In the former case, binaries built with libc5 and binaries built with
glibc2 would need to use different shared libraries except for shared
libraries that make *no* calls to libc routines whatsoever (I suppose
if a library calls only routines that *are* binary-compatible in the
two versions of libc, that isn't necessary, but it's probably too risky
to do that).

In the latter case, there's no "nice" solution, short of picking up what
I think Sun implemented in recent Solaris releases, i.e. a mechanism for
putting minor version numbers into shared library binary files.

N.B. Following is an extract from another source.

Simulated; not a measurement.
{"formula": "CsTiBr3", "space_group": "C2/m", "property": "infrared spectrum", "method": {"name": "r²SCAN+U+rVV10 (U = 1.4 eV on Ti), from the harmonic vibrations at Γ and the Born charges, with those charges from Berry phases, and with the electronic permittivity in HSE06", "program": "dft", "known_error": "In our tests of r²SCAN on 200 measured infrared and Raman lines of 41 crystals, half of the frequencies were within 1.6% and nine in ten within 7%, soft ones worst, but no intensity was compared with a measurement; none of those tests was on a magnet."}, "notes": ["In our tests HSE06's electronic permittivity was 5% below the measured one in MnO, and 7 to 25% below PBEsol+U's in four oxides.", "By symmetry, the optical modes are 7Ag + 5Bg, seen in Raman spectra alone; and 6Au + 9Bu, seen in infrared spectra alone.", "Only a few kinds of bond are examined in naming a mode's motion, so it may also stretch others.", "The magnetic order has less symmetry than the atoms, and the modes are averaged over its domains, so any splitting that it causes is left out.", "The lines are at their harmonic, transverse frequencies. Stability away from Γ wasn't calculated. Intensities are areas, averaged over directions and for a mole of the formula as it's written. A relative one has the largest as 100, and is null where symmetry forbids the line. Brackets give the direction of the field that is absorbed. Only the main shares of the kinetic energy are given.", "The remaining notes are on the crystal's structure and ground state.", "The crystal's structure is within 0.1 Å of space group P6_3/mmc.", "In our tests on five chlorides and bromides, the gap in r²SCAN with a U was up to 1.5 eV too narrow.", "r²SCAN+U+rVV10 can choose the wrong magnetic order, or give one to a crystal that really has none.", "With a U, an order of the d orbitals can distort a crystal far more than it really does."], "caution": "The crystal's structure or ground state is in some doubt; see the notes after the results.", "structure": {"cell": {"a": 13.143, "b": 7.563, "c": 6.491, "beta": 90.43}, "sites": [["Cs", "4i", 0.3331, 0, 0.2499], ["Ti", "2a", 0, 0, 0], ["Ti", "2c", 0, 0, 0.5], ["Br", "4i", 0.165, 0, 0.7528], ["Br", "8j", 0.0818, 0.2482, 0.2539]], "relaxed_in": "r²SCAN+U+rVV10 (U = 1.4 eV on Ti)", "starting_structure": "a measured one from the Crystallography Open Database"}, "values": {"infrared_active_lines": 15, "strongest_line_cm-1": 199, "its_intensity_km_per_mol": 136, "total_intensity_km_per_mol": 391, "highest_polar_longitudinal_frequency_cm-1": 257, "lines": [{"frequency_cm-1": 38, "symmetry": "Ag", "relative_intensity": null, "raman_active": true, "kinetic_energy": "Cs 100%"}, {"frequency_cm-1": 41, "symmetry": "Bu (⊥ b)", "relative_intensity": 13, "raman_active": false, "kinetic_energy": "Cs 68%, Br 26%"}, {"frequency_cm-1": 41, "symmetry": "Bg", "relative_intensity": null, "raman_active": true, "kinetic_energy": "Br 100%"}, {"frequency_cm-1": 45, "symmetry": "Bg", "relative_intensity": null, "raman_active": true, "kinetic_energy": "Cs 85%"}, {"frequency_cm-1": 47, "symmetry": "Ag", "relative_intensity": null, "raman_active": true, "kinetic_energy": "Cs 89%"}, {"frequency_cm-1": 57, "symmetry": "Au (∥ b)", "relative_intensity": 16, "raman_active": false, "kinetic_energy": "Cs 66%, Br 28%"}, {"frequency_cm-1": 58, "symmetry": "Bu (⊥ b)", "relative_intensity": 16, "raman_active": false, "kinetic_energy": "Cs 66%, Br 27%"}, {"frequency_cm-1": 72, "symmetry": "Au (∥ b)", "relative_intensity": 0, "raman_active": false, "kinetic_energy": "Br 100%"}, {"frequency_cm-1": 83, "symmetry": "Bg", "relative_intensity": null, "raman_active": true, "kinetic_energy": "Br 87%"}, {"frequency_cm-1": 84, "symmetry": "Bu (⊥ b)", "relative_intensity": 0, "raman_active": false, "kinetic_energy": "Br 83%, Ti 17%"}, {"frequency_cm-1": 85, "symmetry": "Au (∥ b)", "relative_intensity": 0, "raman_active": false, "kinetic_energy": "Br 83%, Ti 17%"}, {"frequency_cm-1": 86, "symmetry": "Ag", "relative_intensity": null, "raman_active": true, "kinetic_energy": "Br 89%"}, {"frequency_cm-1": 90, "symmetry": "Bg", "relative_intensity": null, "raman_active": true, "kinetic_energy": "Br 99%"}, {"frequency_cm-1": 96, "symmetry": "Ag", "relative_intensity": null, "raman_active": true, "kinetic_energy": "Br 100%"}, {"frequency_cm-1": 98, "symmetry": "Bu (⊥ b)", "relative_intensity": 2, "raman_active": false, "kinetic_energy": "Br 92%"}, {"frequency_cm-1": 98, "symmetry": "Au (∥ b)", "relative_intensity": 2, "raman_active": false, "kinetic_energy": "Br 92%"}, {"frequency_cm-1": 118, "symmetry": "Bu (⊥ b)", "relative_intensity": 4, "raman_active": false, "kinetic_energy": "Br 83%, Ti 17%"}, {"frequency_cm-1": 129, "symmetry": "Bg", "relative_intensity": null, "raman_active": true, "kinetic_energy": "Br 100%"}, {"frequency_cm-1": 129, "symmetry": "Ag", "relative_intensity": null, "raman_active": true, "kinetic_energy": "Br 100%"}, {"frequency_cm-1": 130, "symmetry": "Ag", "relative_intensity": null, "raman_active": true, "kinetic_energy": "Br 100%"}, {"frequency_cm-1": 161, "symmetry": "Ag", "relative_intensity": null, "raman_active": true, "kinetic_energy": "Br 100%"}, {"frequency_cm-1": 191, "symmetry": "Bu (⊥ b)", "relative_intensity": 21, "raman_active": false, "kinetic_energy": "Ti 83%, Br 17%", "motion": "stretches Ti–Br"}, {"frequency_cm-1": 195, "symmetry": "Au (∥ b)", "relative_intensity": 0, "raman_active": false, "kinetic_energy": "Ti 83%, Br 17%", "motion": "stretches Ti–Br"}, {"frequency_cm-1": 199, "symmetry": "Bu (⊥ b)", "relative_intensity": 100, "raman_active": false, "kinetic_energy": "Ti 83%, Br 17%", "motion": "stretches Ti–Br"}, {"frequency_cm-1": 235, "symmetry": "Bu (⊥ b)", "relative_intensity": 52, "raman_active": false, "kinetic_energy": "Ti 77%, Br 23%", "motion": "stretches Ti–Br"}, {"frequency_cm-1": 238, "symmetry": "Au (∥ b)", "relative_intensity": 54, "raman_active": false, "kinetic_energy": "Ti 77%, Br 23%", "motion": "stretches Ti–Br"}, {"frequency_cm-1": 254, "symmetry": "Bu (⊥ b)", "relative_intensity": 7, "raman_active": false, "kinetic_energy": "Ti 83%, Br 17%", "motion": "stretches Ti–Br"}]}, "ground_state": {"method": "r²SCAN+U+rVV10", "program": "dft", "energy_above_hull_meV_per_atom": 0, "magnetic_order": "antiferromagnetic", "kind_of_order_is_decided_in_this_method": false}, "notes_on_the_results": {"notes": ["The Born charges, as means over directions and each element's atoms, are 1.40 for Cs, 1.75 for Ti and −1.05 for Br. A line's dipole needn't follow from the mean Born charges, since their principal values run from 1.19 to 3.34 for Ti and from −1.32 to −0.66 for Br.", "The remaining notes are on the crystal's structure and ground state.", "The crystal's relaxation began in space group P6_3/mmc with 10 atoms in the primitive cell, and didn't keep that symmetry.", "The magnetic order is undecided, since the lowest states are too close to rank with confidence.", "The gap depends on the order: in r²SCAN+U+rVV10 and on the same k-points, another state, with a net moment of 2.0 μB per formula unit, has a gap that is 0.12 eV narrower."]}, "run_times": {"this_property": ["r²SCAN+U+rVV10 finite-difference Γ-point phonons with their ground state (20 atoms, 24 k-points, spin-polarised): 2.4 h on 16 vCPUs (AMD EPYC).", "r²SCAN+U+rVV10 single point with Berry-phase polarisation, 31 runs (20 atoms, 60 k-points, spin-polarised): 37 s to 4.1 min each on 16 vCPUs, summing to 58 min.", "HSE06 single point (20 atoms, 8 k-points, spin-polarised): 25 min on 16 vCPUs (Intel Xeon).", "HSE06 DFPT permittivity and Born charges with their ground state, with its SCF unconverged (20 atoms, 8 k-points, spin-polarised): 92 s on 32 vCPUs (Intel Xeon).", "HSE06 DFPT permittivity and Born charges with their ground state (20 atoms, 8 k-points, spin-polarised): 66 min on 32 vCPUs (Intel Xeon).", "Together these used 97 vCPU-hours."]}}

If libc5 and glibc2 binaries use different run-time linker binaries, the
two run-time linkers should try to avoid picking up shared libraries for
the other version of libc; the person who had the problem with Ethereal
claimed that "/etc/ld.so.conf" contained

	/usr/i486-linux-libc5/lib
	/usr/lib

but perhaps there should be separate "ld.so.conf" files for the separate
run-time linkers.

If libc5 and glibc2 binaries use the *same* run-time linker, this problem
is harder to solve - libc5 binaries and glibc2 binaries both appear to
expect libz to have a major version number of 1, so bumping the major
version number of the glibc2 version of libz to 2 would break glibc2
binaries linked with the shared version of glibc2.

Comment 1 Trond Eivind Glomsrxd 2001-01-08 17:14:52 UTC
This isn't a zlib problem, but a linker/glibc problem. Reassigning (although I'm
pretty sure there isn't that much to do about it... and glibc is already using a
versioning scheme for symbols)

Comment 2 Jakub Jelinek 2001-01-10 10:34:50 UTC
libc5 uses different dynamic loader (ld-linux.so.1) than glibc2 (ld-linux.so.2),
but they use the same cache file which has flags to which of these libraries
belong, so in the cache is /usr/i486-linux-libc5/lib/libz.so.1 marked as
ELF libc5 while /usr/lib/libz.so.1 is marked as ELF libc6 and the dynamic linkers
of course only look for "their" libraries.
I believe the issue is different: if the link stage found
/usr/i486-linux-libc5/lib/libz.so.1 then you must have used the compatibility
compiler (or put -L/usr/i486-linux-libc5/lib yourself in), but if configure
did not found that library, it means either a wrong compiler was used at
configure time, or that the configure script looked at gzseek by not calling
compiler but using other method.
So, unless I know how was Ethereal instructed to use the compatibility compiler,
I tell more.

Comment 3 Jakub Jelinek 2001-02-12 09:35:28 UTC
Closed because of inactivity.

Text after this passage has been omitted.